[Text for analysis — start]

At first I wasn’t so sure about taking on such a project. I had so many of my own irons in the fire that I wasn’t sure I would be able to devote the time that the place needed. At the time I was the president of the local Ag Society, on the local Development Corporations board of directors, along with running a business, being a dad and a husband. Initially, I declined the offer of taking over the home place. My Dad understood and didn’t push the issue, he simply said “Okay”. As time went on and there were hints that my Dad and Uncle were thinking of selling the place and that a local dairy farmer was interested in tearing everything down and turning it into more pasture for his cattle reached me, the nostalgic part of me kicked into gear. I couldn’t let something that my Grandmother had worked so hard for, that had seen so much joy and sorrow, so many births and deaths, be bulldozed and turned into pasture. I saw my Dad one afternoon and told him that I had changed my mind, I did want the responsibility of taking care of the family homestead, that I didn’t want to see it sold off or to become another abandoned house out on the prairie.
The first summer under our care was a difficult one. There were the normal challenges of keeping the place mowed, keeping the invasive black locust trees from creeping into the yards, but that summer was also an extremely dry summer, drought hit much of the Great Plains that year.

[Text for analysis — finish]

**Task**
Using the account of the family homestead, answer these questions:
1. Of which local organization was the narrator president when the project first came up?
2. What did the local dairy farmer want to turn the place into?
3. Which invasive trees had to be kept from creeping into the yards?

[Exercise data — start]

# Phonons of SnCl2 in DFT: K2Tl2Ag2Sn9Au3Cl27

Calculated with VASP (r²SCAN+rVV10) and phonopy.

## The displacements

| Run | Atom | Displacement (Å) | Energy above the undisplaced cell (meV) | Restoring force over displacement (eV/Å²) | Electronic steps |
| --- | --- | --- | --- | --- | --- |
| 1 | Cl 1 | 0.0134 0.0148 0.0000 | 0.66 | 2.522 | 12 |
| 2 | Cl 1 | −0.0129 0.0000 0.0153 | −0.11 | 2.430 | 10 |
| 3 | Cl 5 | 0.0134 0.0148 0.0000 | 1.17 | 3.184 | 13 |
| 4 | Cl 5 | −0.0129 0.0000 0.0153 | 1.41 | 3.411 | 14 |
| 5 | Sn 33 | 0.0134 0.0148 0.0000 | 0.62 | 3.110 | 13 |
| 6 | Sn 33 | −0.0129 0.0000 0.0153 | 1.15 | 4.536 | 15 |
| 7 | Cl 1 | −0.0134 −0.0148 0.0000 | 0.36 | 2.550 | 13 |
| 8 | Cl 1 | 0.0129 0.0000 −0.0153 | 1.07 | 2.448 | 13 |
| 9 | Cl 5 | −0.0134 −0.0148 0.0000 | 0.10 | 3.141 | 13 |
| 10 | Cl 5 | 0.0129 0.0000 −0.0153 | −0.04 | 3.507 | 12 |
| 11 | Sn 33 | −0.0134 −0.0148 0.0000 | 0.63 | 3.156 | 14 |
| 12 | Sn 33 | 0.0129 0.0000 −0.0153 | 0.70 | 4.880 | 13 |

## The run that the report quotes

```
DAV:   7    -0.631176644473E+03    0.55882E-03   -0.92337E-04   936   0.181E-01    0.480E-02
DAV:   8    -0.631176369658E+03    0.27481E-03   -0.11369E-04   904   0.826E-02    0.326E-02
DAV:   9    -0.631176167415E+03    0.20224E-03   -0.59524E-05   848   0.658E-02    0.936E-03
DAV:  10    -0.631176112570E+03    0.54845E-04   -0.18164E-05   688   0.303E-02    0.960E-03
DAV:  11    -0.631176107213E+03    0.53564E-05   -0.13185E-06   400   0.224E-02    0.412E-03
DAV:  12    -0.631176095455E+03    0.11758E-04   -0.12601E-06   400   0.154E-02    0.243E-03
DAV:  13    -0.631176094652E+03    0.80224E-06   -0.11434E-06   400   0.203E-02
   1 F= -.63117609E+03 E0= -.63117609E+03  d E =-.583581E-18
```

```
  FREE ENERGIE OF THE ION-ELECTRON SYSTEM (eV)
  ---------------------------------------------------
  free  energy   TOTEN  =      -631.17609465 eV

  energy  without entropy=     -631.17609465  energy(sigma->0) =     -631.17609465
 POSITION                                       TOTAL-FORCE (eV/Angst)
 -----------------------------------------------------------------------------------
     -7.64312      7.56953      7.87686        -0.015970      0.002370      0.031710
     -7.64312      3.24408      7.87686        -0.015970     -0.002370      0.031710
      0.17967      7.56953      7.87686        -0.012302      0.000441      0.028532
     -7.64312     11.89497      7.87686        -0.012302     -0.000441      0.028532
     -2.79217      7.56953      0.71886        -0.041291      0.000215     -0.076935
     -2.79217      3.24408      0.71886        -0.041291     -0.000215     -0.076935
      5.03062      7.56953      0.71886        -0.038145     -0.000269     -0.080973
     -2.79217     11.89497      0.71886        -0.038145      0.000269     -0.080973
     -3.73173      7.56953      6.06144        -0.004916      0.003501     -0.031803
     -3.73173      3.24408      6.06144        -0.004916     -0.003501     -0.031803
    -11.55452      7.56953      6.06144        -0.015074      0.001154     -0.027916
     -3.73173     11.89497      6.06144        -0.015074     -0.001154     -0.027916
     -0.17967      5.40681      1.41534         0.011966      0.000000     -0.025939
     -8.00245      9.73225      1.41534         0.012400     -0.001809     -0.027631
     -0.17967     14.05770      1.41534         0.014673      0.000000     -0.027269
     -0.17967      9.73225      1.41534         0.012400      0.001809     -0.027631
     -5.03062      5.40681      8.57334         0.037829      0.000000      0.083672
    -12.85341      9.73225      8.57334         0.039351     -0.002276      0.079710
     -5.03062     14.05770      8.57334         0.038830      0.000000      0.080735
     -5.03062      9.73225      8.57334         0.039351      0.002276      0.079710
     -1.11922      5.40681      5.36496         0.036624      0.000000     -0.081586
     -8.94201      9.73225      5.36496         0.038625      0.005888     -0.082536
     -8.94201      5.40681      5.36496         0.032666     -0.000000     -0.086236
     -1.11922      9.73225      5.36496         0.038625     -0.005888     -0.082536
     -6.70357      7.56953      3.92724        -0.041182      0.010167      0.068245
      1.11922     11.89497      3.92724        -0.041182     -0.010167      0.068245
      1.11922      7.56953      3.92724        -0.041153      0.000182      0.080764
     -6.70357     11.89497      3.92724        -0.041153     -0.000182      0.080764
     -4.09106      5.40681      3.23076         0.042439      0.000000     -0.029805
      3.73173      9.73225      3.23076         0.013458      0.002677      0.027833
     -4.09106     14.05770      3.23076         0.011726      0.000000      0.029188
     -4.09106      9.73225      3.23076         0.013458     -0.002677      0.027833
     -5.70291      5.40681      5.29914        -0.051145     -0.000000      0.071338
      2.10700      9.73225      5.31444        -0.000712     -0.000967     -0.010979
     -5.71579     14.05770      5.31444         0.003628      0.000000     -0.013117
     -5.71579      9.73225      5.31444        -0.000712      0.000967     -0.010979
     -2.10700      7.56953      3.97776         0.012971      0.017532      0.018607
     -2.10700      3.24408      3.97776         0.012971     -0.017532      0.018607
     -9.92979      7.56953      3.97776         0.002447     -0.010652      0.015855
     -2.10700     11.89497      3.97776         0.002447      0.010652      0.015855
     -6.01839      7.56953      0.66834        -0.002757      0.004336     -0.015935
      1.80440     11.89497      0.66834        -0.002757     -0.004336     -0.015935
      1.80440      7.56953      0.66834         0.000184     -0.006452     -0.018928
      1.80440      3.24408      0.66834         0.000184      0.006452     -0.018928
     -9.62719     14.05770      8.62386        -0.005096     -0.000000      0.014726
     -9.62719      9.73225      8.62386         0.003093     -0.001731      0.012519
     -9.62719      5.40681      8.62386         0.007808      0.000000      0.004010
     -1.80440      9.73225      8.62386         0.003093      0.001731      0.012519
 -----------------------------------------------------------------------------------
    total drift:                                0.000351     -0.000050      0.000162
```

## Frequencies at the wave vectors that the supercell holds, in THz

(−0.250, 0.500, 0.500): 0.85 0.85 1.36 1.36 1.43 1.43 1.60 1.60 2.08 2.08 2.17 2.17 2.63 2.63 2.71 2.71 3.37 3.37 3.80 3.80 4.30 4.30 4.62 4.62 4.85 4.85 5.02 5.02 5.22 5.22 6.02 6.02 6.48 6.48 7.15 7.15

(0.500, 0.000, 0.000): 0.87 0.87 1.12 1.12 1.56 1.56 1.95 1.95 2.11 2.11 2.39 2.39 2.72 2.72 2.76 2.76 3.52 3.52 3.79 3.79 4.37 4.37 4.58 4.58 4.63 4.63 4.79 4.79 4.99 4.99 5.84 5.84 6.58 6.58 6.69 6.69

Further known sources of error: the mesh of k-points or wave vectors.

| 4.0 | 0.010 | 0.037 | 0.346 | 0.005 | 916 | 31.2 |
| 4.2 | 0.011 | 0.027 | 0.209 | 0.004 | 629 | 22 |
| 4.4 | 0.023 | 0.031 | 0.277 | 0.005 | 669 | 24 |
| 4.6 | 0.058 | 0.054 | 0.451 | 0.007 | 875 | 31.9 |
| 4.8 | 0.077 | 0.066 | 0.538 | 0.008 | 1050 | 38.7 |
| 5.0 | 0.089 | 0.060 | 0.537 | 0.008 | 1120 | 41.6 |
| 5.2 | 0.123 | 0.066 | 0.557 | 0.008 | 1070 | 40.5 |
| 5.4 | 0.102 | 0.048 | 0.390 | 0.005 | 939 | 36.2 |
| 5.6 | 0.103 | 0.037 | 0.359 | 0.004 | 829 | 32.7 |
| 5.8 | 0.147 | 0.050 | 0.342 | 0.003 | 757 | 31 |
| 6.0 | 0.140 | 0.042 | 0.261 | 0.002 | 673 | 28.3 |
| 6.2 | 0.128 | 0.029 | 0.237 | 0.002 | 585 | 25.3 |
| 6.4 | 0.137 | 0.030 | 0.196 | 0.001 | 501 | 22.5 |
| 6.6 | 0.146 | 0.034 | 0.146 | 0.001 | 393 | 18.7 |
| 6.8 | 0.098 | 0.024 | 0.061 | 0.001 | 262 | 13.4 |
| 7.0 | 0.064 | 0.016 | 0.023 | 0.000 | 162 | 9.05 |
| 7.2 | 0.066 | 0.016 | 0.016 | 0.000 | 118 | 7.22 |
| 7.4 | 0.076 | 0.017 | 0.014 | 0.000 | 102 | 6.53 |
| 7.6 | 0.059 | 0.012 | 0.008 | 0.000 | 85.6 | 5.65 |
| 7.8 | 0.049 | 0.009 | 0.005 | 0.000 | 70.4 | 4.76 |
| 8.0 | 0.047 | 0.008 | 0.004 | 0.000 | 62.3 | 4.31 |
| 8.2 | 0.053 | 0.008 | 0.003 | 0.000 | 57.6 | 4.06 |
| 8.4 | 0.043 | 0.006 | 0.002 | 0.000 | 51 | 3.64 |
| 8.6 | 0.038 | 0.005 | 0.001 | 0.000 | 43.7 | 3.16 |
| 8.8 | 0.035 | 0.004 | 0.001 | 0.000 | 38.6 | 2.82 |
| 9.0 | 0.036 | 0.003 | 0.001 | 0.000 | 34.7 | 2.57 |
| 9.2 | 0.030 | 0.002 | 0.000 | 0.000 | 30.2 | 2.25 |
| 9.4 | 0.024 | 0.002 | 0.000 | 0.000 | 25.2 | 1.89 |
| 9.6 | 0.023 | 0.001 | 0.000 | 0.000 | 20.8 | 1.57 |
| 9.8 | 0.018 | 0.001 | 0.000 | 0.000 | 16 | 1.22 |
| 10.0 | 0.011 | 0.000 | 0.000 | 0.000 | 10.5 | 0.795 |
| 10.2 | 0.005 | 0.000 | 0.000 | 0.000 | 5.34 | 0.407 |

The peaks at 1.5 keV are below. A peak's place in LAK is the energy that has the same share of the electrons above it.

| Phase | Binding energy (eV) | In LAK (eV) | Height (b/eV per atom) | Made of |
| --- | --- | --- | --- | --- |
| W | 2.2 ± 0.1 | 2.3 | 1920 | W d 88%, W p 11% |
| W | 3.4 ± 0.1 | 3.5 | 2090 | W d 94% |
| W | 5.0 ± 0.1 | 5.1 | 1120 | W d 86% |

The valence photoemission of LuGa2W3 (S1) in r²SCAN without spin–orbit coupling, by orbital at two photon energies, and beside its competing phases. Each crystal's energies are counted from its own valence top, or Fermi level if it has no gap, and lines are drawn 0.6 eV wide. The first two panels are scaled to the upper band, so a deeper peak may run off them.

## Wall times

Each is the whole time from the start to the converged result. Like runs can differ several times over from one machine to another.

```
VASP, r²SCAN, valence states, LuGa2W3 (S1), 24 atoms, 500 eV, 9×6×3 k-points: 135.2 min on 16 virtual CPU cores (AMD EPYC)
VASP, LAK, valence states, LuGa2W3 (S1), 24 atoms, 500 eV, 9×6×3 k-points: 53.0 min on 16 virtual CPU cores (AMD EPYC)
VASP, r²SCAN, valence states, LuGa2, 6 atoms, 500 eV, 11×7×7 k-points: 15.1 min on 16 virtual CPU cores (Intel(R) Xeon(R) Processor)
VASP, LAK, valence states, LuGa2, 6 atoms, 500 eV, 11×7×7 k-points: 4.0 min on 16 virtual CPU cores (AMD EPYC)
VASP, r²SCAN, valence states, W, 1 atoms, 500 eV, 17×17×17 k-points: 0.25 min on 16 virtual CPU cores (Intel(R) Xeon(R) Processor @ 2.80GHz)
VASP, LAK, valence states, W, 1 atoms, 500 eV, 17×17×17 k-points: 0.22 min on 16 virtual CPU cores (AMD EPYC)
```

[Exercise data — finish]
[Exercise data — start]

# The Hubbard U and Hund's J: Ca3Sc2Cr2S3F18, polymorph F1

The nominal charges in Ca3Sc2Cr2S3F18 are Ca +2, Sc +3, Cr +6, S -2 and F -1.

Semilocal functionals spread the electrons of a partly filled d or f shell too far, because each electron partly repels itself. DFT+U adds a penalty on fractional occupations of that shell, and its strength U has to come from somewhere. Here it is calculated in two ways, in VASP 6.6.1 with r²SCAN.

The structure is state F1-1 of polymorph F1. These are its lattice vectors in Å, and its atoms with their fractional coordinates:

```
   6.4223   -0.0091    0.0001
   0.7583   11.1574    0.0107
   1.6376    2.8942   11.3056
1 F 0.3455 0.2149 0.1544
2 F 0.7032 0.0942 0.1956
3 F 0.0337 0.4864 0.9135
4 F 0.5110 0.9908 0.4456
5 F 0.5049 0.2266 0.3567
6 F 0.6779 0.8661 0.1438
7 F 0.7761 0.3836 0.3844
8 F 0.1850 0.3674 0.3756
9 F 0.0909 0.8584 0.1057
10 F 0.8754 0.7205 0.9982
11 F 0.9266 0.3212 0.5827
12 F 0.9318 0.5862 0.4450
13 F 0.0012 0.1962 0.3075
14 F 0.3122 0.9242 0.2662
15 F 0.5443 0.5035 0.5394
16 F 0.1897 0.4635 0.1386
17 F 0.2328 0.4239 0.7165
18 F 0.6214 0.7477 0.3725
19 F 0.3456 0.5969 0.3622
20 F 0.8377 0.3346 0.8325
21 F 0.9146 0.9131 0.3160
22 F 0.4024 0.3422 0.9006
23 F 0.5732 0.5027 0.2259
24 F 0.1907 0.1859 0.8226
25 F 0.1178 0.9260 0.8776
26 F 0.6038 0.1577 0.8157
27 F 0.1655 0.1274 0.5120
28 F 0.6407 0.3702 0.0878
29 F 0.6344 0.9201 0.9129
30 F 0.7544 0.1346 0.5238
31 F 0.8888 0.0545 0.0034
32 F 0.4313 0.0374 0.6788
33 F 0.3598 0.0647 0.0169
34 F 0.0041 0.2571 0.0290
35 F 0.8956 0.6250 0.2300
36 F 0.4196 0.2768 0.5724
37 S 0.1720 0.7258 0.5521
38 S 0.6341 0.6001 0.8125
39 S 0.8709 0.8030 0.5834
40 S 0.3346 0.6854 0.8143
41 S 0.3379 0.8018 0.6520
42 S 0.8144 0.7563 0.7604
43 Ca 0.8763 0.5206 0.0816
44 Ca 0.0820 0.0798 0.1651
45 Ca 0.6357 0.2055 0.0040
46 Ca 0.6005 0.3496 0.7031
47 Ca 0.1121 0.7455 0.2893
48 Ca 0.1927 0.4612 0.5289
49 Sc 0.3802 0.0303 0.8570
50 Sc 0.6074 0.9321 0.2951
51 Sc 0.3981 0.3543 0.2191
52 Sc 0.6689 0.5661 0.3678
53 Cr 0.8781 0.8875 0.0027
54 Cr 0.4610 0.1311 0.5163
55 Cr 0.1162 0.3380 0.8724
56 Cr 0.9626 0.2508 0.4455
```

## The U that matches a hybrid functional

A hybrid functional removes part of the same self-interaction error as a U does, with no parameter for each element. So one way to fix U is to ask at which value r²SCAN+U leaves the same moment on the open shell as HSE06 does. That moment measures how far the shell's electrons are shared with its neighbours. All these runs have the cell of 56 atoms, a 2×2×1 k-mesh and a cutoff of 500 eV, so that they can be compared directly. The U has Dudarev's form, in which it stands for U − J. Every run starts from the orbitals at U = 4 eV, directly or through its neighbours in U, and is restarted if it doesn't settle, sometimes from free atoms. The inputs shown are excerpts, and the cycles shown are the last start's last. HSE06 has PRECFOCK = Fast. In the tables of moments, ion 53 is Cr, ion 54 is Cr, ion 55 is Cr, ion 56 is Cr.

[Exercise data — finish]

**Solution for this problem**
1. The local Ag Society.
2. More pasture for his cattle.
3. Black locust trees.